Substitutions replace data values found in the MultiTerm termbase with standardized values for TBX. Some kinds of data, such as definitions, do not have a limited, standardized set of values, and need no substitution. In these cases, simply note down the substitution "null" (including the quotation marks) and move on. Null substitution means the values received from MultiTerm will not be changed.

Data fields that require a substitution are most often those that take values from a picklist, such as grammatical gender. A substitution for grammatical gender might look like this:

	{
		"fem" : "feminine",
		"masc" : "masculine",
		"neut" : "neuter"
	}

The values on the left (fem, masc, and neut) are the values we expect to see in the MultiTerm data. Those on the right (feminine, masculine, and neuter) are the standard values in TBX. The surrounding punctuation is JSON syntax that shows how the substitution fits together. Because this substitution is our first large piece of JSON, we will take a moment to describe this syntax.Each expected or standardized value is placed between double quotation marks, making it a string. Each expected value is followed by a colon and its corresponding standardized value, making a pair. The pairs are separated from one another by commas, and the complete list of pairs is enclosed by curly braces, making a JSON object. Spaces, tabs, and newlines arrange the object for human readability and are recommended, but not required.

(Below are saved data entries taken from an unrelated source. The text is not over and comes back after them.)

Relaxed crystal structures

MgAlSiP3 (C222), relaxed in r2SCAN:
{"group": "C222", "cell": {"a": 15.929, "b": 5.481, "c": 5.695}, "sites": [["Al", "2a", 0, 0, 0], ["Al", "2c", 0.5, 0, 0.5], ["Mg", "4e", 0.3292, 0, 0], ["Si", "4f", 0.1657, 0, 0.5], ["P", "8l", 0.0844, 0.2344, 0.2585], ["P", "4k", 0.25, 0.25, 0.7115]]}

MgAlSiP3 (Cm), relaxed in r2SCAN:
{"group": "Im", "cell": {"a": 11.651, "b": 3.818, "c": 5.623, "beta": 90.06}, "sites": [["Mg", "2a", 0, 0, 0], ["Al", "2a", 0.331, 0, -0.002], ["Si", "2a", 0.6654, 0, -0.0154], ["P", "2a", 0.5029, 0, 0.7831], ["P", "2a", 0.8189, 0, 0.7436], ["P", "2a", 0.1746, 0, 0.7215]]}

MgAlSiP3 (C2221), relaxed in r2SCAN:
{"group": "C222_1", "cell": {"a": 15.804, "b": 5.694, "c": 5.529}, "sites": [["Al", "4a", 0.7462, 0, 0], ["Mg", "4a", 0.0861, 0, 0], ["Si", "4a", 0.4185, 0, 0], ["P", "4b", 0, 0.718, 0.25], ["P", "8c", 0.8326, 0.2666, 0.2202]]}

MgAlSiAs3 (C2221), relaxed in r2SCAN:
{"group": "C222_1", "cell": {"a": 16.49, "b": 5.88, "c": 5.738}, "sites": [["Al", "4a", 0.7461, 0, 0], ["Mg", "4a", 0.0863, 0, 0], ["Si", "4a", 0.4184, 0, 0], ["As", "4b", 0, 0.7238, 0.25], ["As", "8c", 0.8326, 0.2635, 0.2232]]}

Mg2BeSi3P6 (I-42d), relaxed in r2SCAN:
{"group": "I-42d", "cell": {"a": 5.475, "c": 31.249}, "sites": [["Be", "4a", 0, 0, 0], ["Mg", "8c", 0, 0, 0.3308], ["Si", "4b", 0, 0, 0.5], ["Si", "8c", 0, 0, 0.1675], ["P", "8d", 0.2187, 0.25, 0.125], ["P", "16e", 0.2303, 0.7289, 0.038]]}

MgSiBP3 (Cc), relaxed in r2SCAN:
{"group": "Cc", "cell": {"a": 11.083, "b": 6.392, "c": 5.867, "beta": 89.89}, "sites": [["Mg", "4a", 0, 0.3386, 0], ["Si", "4a", 0.1747, 0.8388, 0.0128], ["B", "4a", 0.8342, 0.8562, 0.0158], ["P", "4a", 0.2012, 0.8254, 0.3971], ["P", "4a", 0.82, 0.8676, 0.361], ["P", "4a", 0.9906, 0.274, 0.4228]]}

MgAlSiP3 (Cc), relaxed in r2SCAN:
{"group": "Cc", "cell": {"a": 6.678, "b": 11.869, "c": 6.564, "beta": 106.45}, "sites": [["Mg", "4a", 0, 0.086, 0], ["Si", "4a", -0.0166, 0.4188, -0.0053], ["Al", "4a", -0.0023, 0.7453, 0.004], ["P", "4a", 0.1394, 0.0941, 0.3944], ["P", "4a", 0.0997, 0.4241, 0.3594], ["P", "4a", 0.1272, 0.7312, 0.379]]}

MgSi3P2 (I-4m2), relaxed in r2SCAN:
{"group": "I-4m2", "cell": {"a": 3.806, "c": 17.156}, "sites": [["Mg", "2a", 0, 0, 0], ["P", "4f", 0, 0.5, 0.0948], ["Si", "4e", 0, 0, 0.3296], ["Si", "2d", 0, 0.5, 0.75]]}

This example covers only three pairs of values, but a substitution can contain as many pairs as it needs to. It does not need to include pairs where the expected value is the same as the standardized value.

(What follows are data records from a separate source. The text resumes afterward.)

Relaxed structures: HfZrTi2Si4

The amount of In in HfZrTi2Si4 was varied, by putting it in place of one Si atom (site 3 of 4) in cells of 32, 16 and 8 atoms. In each cell the atoms and the lattice relaxed.

HfZrTi2Si4 (Pm), relaxed in PBE (VASP):
{"group": "Pm", "cell": {"a": 5.164, "b": 3.722, "c": 6.742, "beta": 90.11}, "sites": [["Hf", "1a", 0.6264, 0, 0.3255], ["Si", "1a", 0.1418, 0, 0.4715], ["Si", "1a", 0.3586, 0, 0.9413], ["Si", "1b", 0.6416, 0.5, 0.0293], ["Si", "1b", 0.8577, 0.5, 0.558], ["Ti", "1a", 0.8727, 0, 0.8242], ["Ti", "1b", 0.374, 0.5, 0.675], ["Zr", "1b", 0.127, 0.5, 0.1752]]}

In substituting for Si (site 3 of 4) in HfZrTi2Si4 (Pm), 6.25% In, relaxed in PBE (VASP):
32
Lattice="-5.1922 0 -6.7803 5.2062 0 -6.791 5.1992 -7.5024 -0.0053" pbc="T T T"
Zr 0.686 -1.869 -12.36
Hf 3.264 -3.742 -11.354
Si 0.74 -3.765 -10.375
Si 0.765 0 -10.337
Si 4.476 -5.617 -9.807
Si -0.723 -1.885 -9.802
Ti 7.185 -5.497 -9.077
Ti 1.986 -2.005 -9.071
Ti 1.953 -5.645 -8.986
Ti 4.551 -3.77 -7.989
Ti -0.648 -3.732 -7.984
Ti -0.825 0 -8.048
In 1.783 0 -7.273
Si 1.872 -3.766 -7.171
Si 7.071 -3.736 -7.176
Si -3.338 0 -7.149
Si 3.341 -5.63 -6.578
Si 8.576 -5.581 -6.584
Si -1.858 -1.873 -6.573
Si 3.377 -1.922 -6.579
Zr 0.679 -5.633 -5.574
Zr 5.841 -5.562 -5.552
Zr 0.641 -1.94 -5.546
Hf 3.257 -3.76 -4.569
Hf -1.931 0 -4.561
Hf 3.285 0 -4.556
Si 0.733 -3.738 -3.59
Si 0.753 0 -3.617
Si 4.479 -5.632 -2.993
Si -0.72 -1.871 -2.988
Ti 1.946 -1.858 -2.2
Ti -0.588 0 -1.189

In substituting for Si (site 3 of 4) in HfZrTi2Si4 (Pm), 12.5% In, relaxed in PBE (VASP):
16
Lattice="-5.2299 3.7885 0.0084 5.2299 3.7885 -0.0084 0.0111 -3.7885 -6.8201" pbc="T T T"
Si -1.834 -1.861 -6.593
Si -1.834 1.861 -6.593
Zr 0.663 -1.974 -5.547
Zr 0.663 1.974 -5.547
Hf -1.953 0 -4.573
Hf 3.317 0 -4.565
Si 0.744 0 -3.686
Si 0.771 3.789 -3.525
Si -0.715 1.877 -3.018
Si 4.515 1.911 -3.026
Ti 1.991 1.751 -2.295
Ti -3.239 2.038 -2.286
Ti -0.838 3.789 -1.273
Ti -0.584 0 -1.207
In 1.778 3.789 -0.476
Si -3.355 3.789 -0.35

In substituting for Si (site 3 of 4) in HfZrTi2Si4 (Pm), 25% In, relaxed in PBE (VASP):
8
Lattice="0 -3.773 0 -5.3031 0 0.0508 0.0663 0 -7.0523" pbc="T T T"
Si -1.746 -1.886 -6.777
Zr -4.593 -1.886 -5.573
Hf -1.93 0 -4.689
Si -4.495 0 -3.656
Si -0.665 -1.886 -3.139
Ti -3.185 -1.886 -2.425
Ti -0.801 0 -1.353
In -3.533 0 -0.394

In substituting for Si (site 3 of 4) in HfZrTi2Si4 (Pm), 25% In, relaxed in r2SCAN (VASP):
8
Lattice="0 -3.7638 0 -5.279 0 0.0549 0.0718 0 -7.0182" pbc="T T T"
Si -1.739 -1.882 -6.745
Zr -4.564 -1.882 -5.546
Hf -1.919 0 -4.663
Si -4.478 0 -3.632
Si -0.655 -1.882 -3.126
Ti -3.168 -1.882 -2.405
Ti -0.796 0 -1.35
In -3.512 0 -0.387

Three special substitutions are defined for rare needs. These are like the null substitution in that they are requested with a string, rather than a JSON object.

  • The "lowercase" substitution substitutes lowercase letters for capitals.
  • The "camel case" substitution removes spaces from any value, and marks the start of a new word with a capital letter instead.
  • The "category tag" substitution marks the data with the name of the MultiTerm data field. It is intended to distinguish among data fields that might all be mapped to a TBX <note>. The marking is human-readable only. To distinguish among kinds of data in a machine-readable way, map them to different data categories.

In each case (as also with "null"), the quotation marks are required to identify the name of the substitution as a string. Future versions of the converter may recognize additional special substitutions if needed.